And to top that off, the frequent mass sale events on popular game distribution channels have led to a culture of people not purchasing games UNLESS they are on sale.

I'm not a fan of the implementations they have selected to make up for that, but it's a bit disingenuous to imply that all money making on top of the $60 cost is profiteering.

2 comments

> 20 years of inflation has not be accounted for in that price

With all due respect, the inflation argument sounds good but is not based in the reality of the market. Other folks have gone into a lot more detail on why this argument is badly flawed.
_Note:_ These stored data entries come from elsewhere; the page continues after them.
Simulation summary

Task: estimate the WC result for cubic Ba2ScSnO6 in Fm-3m.
Answer: D(E) averaged from about 0.2 eV below to about 0.2 eV above E_F 0.781 states/eV per atom

Q: What does MACE-MPA-0 (machine-learned potential) give for Zn4AsPN6 in Cm?
A: The frequency of the lowest Γ-point optical mode (negative values denote imaginary frequencies) is 122.3 cm-1.

Task: estimate the PBEsol result for trigonal Hf3NbCN3 in P3m1.
Answer: V/N 11.4 Å^3/atom

Task: estimate the PET-OMat-S (machine-learned potential) result for Ag2SbAlTe4 in I-4 (remark: doubtful: the cell is unstable against strain in DFT).
Answer: C44 5.50 GPa, VRH Poisson's ratio 0.419, longitudinal sound velocity v_l (polycrystalline) 2.957 km s⁻¹, polycrystalline transverse sound velocity 1.103 km s⁻¹ and elastic-constant Debye temperature T_D 114.2 K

But to pick a single argument: if the inflation argument was valid, companies - both AAA and indy - would be unable to make a profit without selling microtransactions. But those games and companies they are turning profits. Even companies selling games with microtransactions are getting record profits when you discount recurring revenue - microtransactions.

See Digital Devolver. See God of War.

Yeah but look at how large the market is, and how much it has grown since then. I'd imagine it's at least 10x the size and it costs virtually nothing to sell to all those additional customers. That's the real reason video game prices haven't kept pace with inflation.

Valve has proven with lots of data that holding deep discount sales actually greatly increases revenue. It took a long time for the industry to fully realize this.

They are not simply trying to cover costs. It's indeed charging what the market will bear. Which I have nothing against, I'm more upset that gamers fork over cash for all these micro-transactions. But that is another topic.